Nesterov studied in a German school while growing up in the 1970s, spending time in Dresden, East Germany, on an exchange program.

It was his German that gave him and his group their biggest hit in 2003 with an absurd version of “Landysh” or “Lily of the Valley,” a Soviet pop hit from the mid-1950s.

In his version the song’s lyrics are translated into German and the word “Lily of the Valley” is replaced with “Karl Marx Stadt,” the name of a city in East Germany, which is now called Chemnitz.

The result was surreal and contagious music.

Nesterov has worked for many years as a respected producer at his own label Snegiri, which has made a name for itself for gathering artists such as Naik Borzov, Masha Makarova from “Mashi i Medvedi” or “Masha and the Bears,” and “Bigudi,” the avant-garde group headed by popular playwright Yevgeny Grishovets.

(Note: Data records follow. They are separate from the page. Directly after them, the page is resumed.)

Computed values

r2SCAN+rVV10 run on a-Nb₀.₅₈Ti₀.₂₇Ga₀.₁₅O₂.₂₁₅ (remark: a learned potential made the glass) finished: harmonic phonon specific heat at 500 K = 0.625 J/g·K, harmonic phonon specific heat at 600 K = 0.648 J/g·K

First-principles data

With PBEsol, we obtain for the fcc Rh grain boundary (Σ11, asymmetric tilt, planes (441)/(-2-25), rotation axis [1-10]) (remark: the same calculation in r2SCAN missed its lab check; a lower structure may exist; may depend on the cell's size) a grain-boundary energy, γGB of 1.301 J m-2.
Calculations on the recoil ejection of F from the surface of hydrogen-terminated Si0.5Ge0.5 (100)-(2×1) with singly capped dimer atoms, modified by adding 1.6 × 10¹⁴ cm⁻² of HF (F atom 0.23 Å below the topmost atom, with 1 F-Si bond to the surface, 7.8 eV recoil along the outward surface normal, 1.22 nm² cell, 0 K, single trajectory) with r2SCAN molecular dynamics yield a net potential-energy increase ΔEp after 6.25 fs of 1.34 eV, a net potential-energy increase ΔEp after 13.4 fs of 2.93 eV, a net potential-energy increase ΔEp after 20.38 fs of 3.96 eV, a net potential-energy increase ΔEp after 30.88 fs of 5.05 eV, a net potential-energy increase ΔEp after 42.88 fs of 5.84 eV and a net potential-energy increase ΔEp after 56.38 fs of 6.27 eV.
Calculations on an O atom (bonded to 2 Ga and 2 Zn; to 2 Ga and 1 Zn without the defect; 2.53 Å from the defect) at interstitial H (charge -1; as H on metal; nearest metals Ga at 1.7 Å, In at 2.0 Å, In at 2.4 Å, In at 3.2 Å and Ga at 3.4 Å) in amorphous InGaZnO4 with a low mass density of 4.75 g cm⁻³ with LAK on r2SCAN geometries (remark: such values missed their lab check; a learned potential made the glass; usually not the lowest form at this charge) yield a ¹⁷O C_Q of 3.21 MHz.
With HSE06, we obtain for an O vacancy near the interface of SiO2 on the polar faces of 4H-SiC (a-SiO2/4H-SiC(000-1) C-face, interface 2, 5.3 Å into the a-SiO2, site bonded to 2 Si) (remark: one site in one model) a net spin polarization N↑ − N↓ in charge state +2 of 0.00 μ_B and a smallest Si-Si interatomic distance across the vacant site (charge state +2) of 4.90 angstrom.
With ωB97M-V/SMD//B3LYP-D4, we obtain for the aqueous oxidation of the Si-H bond of Si(AsH2)(SiH3)(OH)-H (a cluster model of silicon with arsenic) by H2O2 (microsolvated by 3 additional H2O, c(etchant) = 1 mol/L, oxidation in multiple steps) (remark: this method missed its lab check; in ωB97M-V/SMD it lies below a neighboring minimum, so is no barrier from that side) a ΔG at 25 °C from the separated reactants to the first transition state (Si–O bond formation with hydrogen transfer) of 68.4 kJ mol⁻¹.
Calculations on MoCl5 adsorbed on a full inhibitor layer of aniline (bound by aniline → C6H6N* + ½ H2; 4.5 per nm²), less one molecule per cell, on clean (100)-oriented TiN surface (surface cell area 1.78 nm²) with r2SCAN+rVV10 (remark: not checked against measurements; the adsorbed precursor is ionized, so this holds only at about one per cell) yield a molecular ΔE_ads (negative for binding) of -1.65 eV.
Calculations on an antipolar o-ZrO2 (100) film (Pbca, freestanding, 4 cation layers thick) (10.1 x 5.3 x 5.1 Å reference cell for hkl, uncovered surfaces) with r2SCAN on r2SCAN+rVV10 geometries (remark: not checked against measurements) yield a surface energy per unit area (mean of both faces) of 1.87 J m-2, a relative energy ΔE referenced to monoclinic P21/c bulk of 821.2 meV per cation, an energy of the uncleaved crystal above the bulk monoclinic phase (space group P21/c) of 39.8 meV per cation and an absolute vacuum-level difference between the two surfaces of 0.00 eV.
With DD-PBE0 on HSE06 geometries, we obtain for gold on the silicon site (AuSi) in alpha-quartz SiO2 [#154] (charge -2, spin 1/2, about C1 symmetry, nucleus: O with 1 Si at 1.57 Å and 1 Au at 1.97 Å, 1.97 Å from the atom with the most spin, the lower in isotropic coupling's size of 2 such) an isotropic part of the ¹⁷O hyperfine tensor of -15.7 MHz, an axial component of the ¹⁷O hyperfine tensor, (A∥ − A_iso)/2 of -9.19 MHz, a CQ(¹⁷O) of -4.73 MHz and a net unpaired spin inside the atomic Voronoi polyhedron of 0.055 electrons.
With RPBE, we obtain for W [#229] (under (110)[1-11] shear, all other stress components relaxed) (remark: the same calculation in r2SCAN missed its lab check) an ideal shear strength τ_max (first peak of true stress vs. strain) of 16.9 GPa.
Calculations on the Σ21 (4-21)[11-2] symmetric tilt grain boundary in rock-salt TiC with RPBE (remark: not checked against measurements) yield a work of separation of 2.71 J m-2.
Calculations on an In atom (neighbours O at 2.13, 2.14, 2.15, 2.17, 2.28 and 2.30 Å; nearest metal In at 3.13 Å) in a-In2O3 (quenched structure 1, no defects) with r2SCAN ΔSCF (remark: not checked against measurements; a learned potential made the glass) yield an In 3d core-level shift (CLS) from the mean In binding energy in the pristine film of -0.18 eV.
With LAK on r2SCAN geometries, we obtain for a Ga atom (bonded to 4 O at 1.82 to 1.90 Å) (the lower in coupling of 2 such) in a-Ga2O3 (quenched structure 1, no defects) (remark: such values missed their lab check; a learned potential made the glass) a ⁷¹Ga quadrupole coupling constant (C_Q) of 16.8 MHz.
Calculations on the reaction H2* + I* → HI* + H* on Si-terminated hexagonal MoSi2(10-11) with harmonic transition-state theory on optB88-vdW//rev-vdW-DF2 (remark: the same calculation in rev-vdW-DF2 missed its lab check on barriers; the surface itself rearranges; DFT didn't follow the whole path) yield a lg(kf/s⁻¹) at 200 °C, site-normalised, unit coverages of -2.6, a lg(kf/s⁻¹) at 300 °C, site-normalised, unit coverages of -0.4 and a lg(kf/s⁻¹) at 400 °C, site-normalised, unit coverages of 1.1.
With r2SCAN+rVV10, we obtain for the tetragonal P42/nmc phase of HfO2 with 6.25% Ce on cation sites, the dopants filling neighbouring cation planes one after another, planes normal to the polar phase's b axis (σ = 0, Hf30Ce2O64 supercell) a shortest edge length of the pseudo-cubic unit cell of 5.070 angstrom, an intermediate pseudocubic lattice parameter of 5.072 angstrom and a long-axis lattice parameter of the pseudocubic cell of 5.195 angstrom.
With HSE06 on r2SCAN geometries, we obtain for a Ga atom (bonded to 4 O; 3.03 Å from the defect) at interstitial H (charge -1; as a hydroxyl; nearest metals Ga at 2.5 Å, In at 2.5 Å, Ga at 2.6 Å, Ga at 3.0 Å and Ga at 3.0 Å) in amorphous multicomponent oxide with In, Ga and Zn cations in a mole ratio of 2:3:1 (remark: such values missed their lab check; a learned potential made the glass; it may ionize in a larger cell; metals trap two of the electrons, and in HSE06 such forms are almost never as stable as charge +1) a ⁷¹Ga quadrupole coupling constant (C_Q) of -9.8 MHz.
Calculations on Co at the Σ27 (115)[1-10] symmetric tilt grain boundary in fcc Cu (occupying Cu lattice sites, 3.01 solutes per nm²) with r2SCAN + Landauer transport (remark: this method missed its lab check on pure metals' clean boundaries; may depend on the cell's size; the solute hardly binds there; the solute's site lies off the boundary plane; the functionals differ widely on the added resistance; what a magnetic solute adds depends strongly on the functional; may not be converged; the boundary changed form in its last relaxation) yield a specific resistance of the spin-up channel of 0.252 fΩ m² and an AR_↓ of 0.515 fΩ m².
Calculations on the electron-attachment-induced cleavage of vapor-phase GeF2Cl2 into neutral GeFCl2 and the atomic fluorine anion with r2SCAN-D4//ωB97X-D3(BJ) (remark: not checked against measurements) yield a thermochemical threshold Eth(0 K) of 1.78 eV.
Calculations on Al on Si's site next to interstitial Ni in diamond cubic Si [Fd-3m] (charge 0, spin 1/2, about Cs symmetry, nucleus: Si with 1 Ni at 2.32 Å and 4 Si at 2.35 to 2.45 Å, 2.32 Å from the atom with the most spin) with r2SCAN on HSE06 geometries (remark: the isotropic part lacks core polarization) yield an isotropic hyperfine constant a(²⁹Si) of -15.4 MHz and a ²⁹Si anisotropic hyperfine parameter b (with A∥ = a + 2b) of -9.01 MHz.
Calculations on the reaction TiCp2* → Ti(cyclo[CCHCHCHCH])(Cp)* + H* on Al-terminated Al3Ti(110) with harmonic transition-state theory on optB88-vdW//rev-vdW-DF2 (remark: the same calculation in rev-vdW-DF2 missed its lab check on barriers; the barrier may be too low, as DFT didn't follow the whole path) yield a lg(k_rev/s⁻¹) at 300 °C, site-normalised, unit coverages of 3.4.
Calculations on the gas-phase formation of Cu(SiH3) and HCl from CuCl and SiH4 by silylation with ωB97M-V//ωB97X-D3(BJ) yield an Eckart transmission coefficient for the highest-energy transition state at 100 °C of 2.3, an Eckart transmission coefficient for the highest-energy transition state at 200 °C of 1.6, an Eckart transmission coefficient for the highest-energy transition state at 300 °C of 1.4 and an Eckart transmission coefficient for the highest-energy transition state at 400 °C of 1.3.
With transition-state theory on r2SCAN+rVV10, we obtain for H2 adsorbed on a full inhibitor layer of pyrrole (bound by pyrrole + OH* → C4H4N* + H2O; 2.7 per nm²) on OH-terminated amorphous Al2O3 (7.2 OH nm⁻²) (1.11 nm² supercell, gas pressure 10 Pa) (remark: this method missed its lab check on layers' densities and losses; one patch of a glass that a learned potential made; the slab has a lower form) a log10 of the equilibrium site occupancy (fraction of sites) by the intact molecule at 250 °C, neglecting reactions of -8.2.
With HSE06, we obtain for interstitial hydrogen near the SiO2/Si(110) heterointerface (1.5 Å deep in the Si from interface 1, bonds to 2 Si at charge +1 vs. 1 Si at charge -1) (remark: one site in one model; its depth differs with its charge; this method missed its lab check) a Hubbard U of the defect level, U_eff, with q = 0 as the middle charge state of -0.59 eV.
Calculations on the HI dissociation step (HI* → H* + I*) on IrSi(011) with Si termination in the b < a < c setting with rev-vdW-DF2 (remark: not checked against measurements) yield a reaction energy relative to isolated adsorbed species, without coadsorbate interactions of -1.36 eV.
Calculations on the initial uptake of RuO4 after the inhibitor iodoethane (100 Pa; a layer with a one-molecule gap in each cell wherever it stays) on bare Ru(0001) versus amorphous SiO2 with 4.1 OH per nm² (precursor at 10 Pa) with transition-state theory on optB88-vdW//r2SCAN+rVV10 (no better than guessing on published processes) (remark: r2SCAN+rVV10 missed its lab check on sticking probabilities; first steps on ideal surfaces, not a film's selectivity; one patch of a glass that a learned potential made; the limits are for a further step that takes 1 s or no time; the slab has a lower form; this approach missed its lab check on selectivity; uptake on Ru(0001) may be too high) yield a lower bound on the base-10 logarithm of the uptake rate on Ru(0001) relative to SiO2 at 150 °C of 10.1, a lower bound on the base-10 logarithm of the uptake rate on Ru(0001) relative to SiO2 at 250 °C of 9.0, a lower bound on the base-10 logarithm of the uptake rate on Ru(0001) relative to SiO2 at 350 °C of 8.2, an upper limit of the log10 uptake-rate ratio Ru(0001)/SiO2 at 150 °C of 22.2, an upper limit of the log10 uptake-rate ratio Ru(0001)/SiO2 at 250 °C of 21.1 and an upper limit of the log10 uptake-rate ratio Ru(0001)/SiO2 at 350 °C of 20.3.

“I like to work like a foreign intelligence officer using a lot of agents,” Nesterov said, referring to how he finds his artists through his agents: “art directors, music journalists, editors.”

Nesterov also produced Pyotr Nalich, the YouTube sensation who represented Russia at the Eurovision song festival in 2010.

Nesterov’s interest in Germany prompted him to write his first novel Yubka, or “The Skirt,” in 2008. The novel, set in Nazi-era Germany, tells the story of filmmaker and Hitler propagandist Leni Riefenstahl attempting to invent the electric guitar and influence the German masses.

The thriller tells of Allied attempts to stop the electric guitar and how it ends up in the United States and starts a rock ’n’ roll revolution there.

The musician is currently researching a new novel about Moscow in the 1960s during the Thaw period under Stalin’s successor, Nikita Khrushchev.

“It was a wonderful time, then,” Nesterov said.